The Senate has asked the Nigerian Content Development and Monitoring Board (NCDMB) to submit a detailed annual report on how 70 companies that accessed the $330million intervention fund of the agency have utilised it.
Its Committee on Local Content gave the directive on Wednesday at a meeting with the Executive Secretary of the NCDMB, Mr Felix Ogbe, and senior management officials in Abuja.
The committee is chaired by Sen.
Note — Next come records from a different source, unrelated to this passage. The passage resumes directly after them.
Calculated properties

When monoclinic Ni3Sn2Bi2 (space group C2/m) is calculated with PET-OMat-S (machine-learned potential), the minimum optical phonon frequency ω_min at the Γ point (imaginary modes negative) is 69.55 cm-1.
When hexagonal GaN ((10-10) biaxial strain, ε = +2.4%) is calculated with PET-OMAD-S+D3(BJ) (machine-learned potential), the minimum optical phonon frequency ω_min at the Γ point (imaginary modes negative) is 129.8 cm-1.
When cubic BN (space group F-43m) (uniaxial strain ∥ [111]: +3%, transverse dimensions constant) is calculated with PBE+D4, the minimum optical phonon frequency ω_min at the Γ point (imaginary modes negative) is 950.6 cm-1.
When w-BAs is calculated with PBEsol, the minimum optical phonon frequency ω_min at the Γ point (imaginary modes negative) is 130.2 cm-1 and the direction-averaged optical dielectric constant is 9.716.
When CuAu-type In0.5Ga0.5P is calculated with LDA, the minimum optical phonon frequency ω_min at the Γ point (imaginary modes negative) is 78.78 cm-1.
We ran PET-OMat-S (machine-learned potential) on D022 TaAl3 (space group I4/mmm) (+1% [110] uniaxial strain) and found that its minimum optical phonon frequency ω_min at the Γ point (imaginary modes negative) is 167.8 cm-1.
When hexagonal ZnSe is calculated with PBEsol, the minimum optical phonon frequency ω_min at the Γ point (imaginary modes negative) is 53.25 cm-1.
We ran PBE on cubic perovskite RbMgF3 and found that its minimum optical phonon frequency ω_min at the Γ point (imaginary modes negative) is 140.3 cm-1, its direction-averaged optical dielectric constant is 2.174, its isotropically averaged refractive index n(λ → ∞) is 1.474 and its birefringence Δn (ne − no) is 0.000.
When In2FeF4 (space group I4/mmm) is calculated with PET-OMat-S (machine-learned potential) (remark: doubtful: it relaxed to a cell whose proportions differ from the given one's by over 8%), the minimum optical phonon frequency ω_min at the Γ point (imaginary modes negative) is -46.96 cm-1.
We ran MACE-MPA-0 (machine-learned potential) on trigonal GeZn2O3 (space group P3m1) and found that its minimum optical phonon frequency ω_min at the Γ point (imaginary modes negative) is 34.72 cm-1.
When rhombohedral Hf2CAs (space group R-3m) is calculated with PET-OMAD-S (machine-learned potential), the minimum optical phonon frequency ω_min at the Γ point (imaginary modes negative) is 115.6 cm-1.
When trigonal ordered Zr0.5Ti0.5S2 (space group P-3m1) (+5.4% [0001]/[1-100] shear strain) is calculated with MACE-MPA-0+D3(BJ) (machine-learned potential), the minimum optical phonon frequency ω_min at the Γ point (imaginary modes negative) is 24.16 cm-1.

{"formula": "rhombohedral U7N12", "sg": "R-3, No. 148", "xc": "r2SCAN", "cell volume per atom [Å3/atom]": 14}
{"formula": "CuMnSc2O5", "sg": "P-6m2", "xc": "r2SCAN+U", "net magnetization per magnetic atom after relaxation of the spin directions [μB]": 0.00}
{"formula": "monoclinic Hf7S9", "sg": "Cm, No. 8", "xc": "r2SCAN+rVV10", "crystallographic density Dx [g/cc]": 8.60, "E_coh per atom [eV per atom]": 6.42, "density of states at the Fermi level [per eV per atom]": 0.349}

Natasha Akpoti-Uduaghan.
The $330m intervention fund is domiciled at the Bank of Industry (BoI), and to be accessed by companies in the private sector for the execution of key projects in the country’s oil and gas industry.
However, the committee said it had received complaints that the fund was being accessed by a few privileged individuals under cover.
“There are allegations of the fund being kept for certain interests and Nigerians are complaining.
“We have to know how this fund is being accessed and utilised”, Akpoti-Uduaghan said.
She added, “Submit to this committee the annual report of your project monitoring on these 70 companies and the projects they have executed.
“We want to know the names of the companies, the locations of the projects and the amount each of them borrowed from the fund.”
But the NCDMB’s management, in a response, said there had been an erroneous impression that the fund was $500m.
The board said the actual figure was $300m and later rose to $330m.
Ogbe disclosed that 70 companies had so far accessed the fund, out of which five had fully repaid the loan.
He added that BoI carried out regular monitoring on the operations of the companies and the repayment process “because the risk is on the Bank of Industry.”
The NCDMB made further disclosures, saying that another $50m fund was available at Nexim Bank, out of which $20m was set aside specifically for women to access as loan to execute oil and gas projects.
The board added that yet another $50m was available as grant to support research and development in agriculture and in the education sectors.
On expatriate quota, the agency informed the committee that it rarely breached any of the regulations, adding that a guideline on expatriate engagement was strictly adhered to by the board.
The committee further directed that the agency should furnish it with the details of all the programmes of the NCDMB at the next adjourned meeting.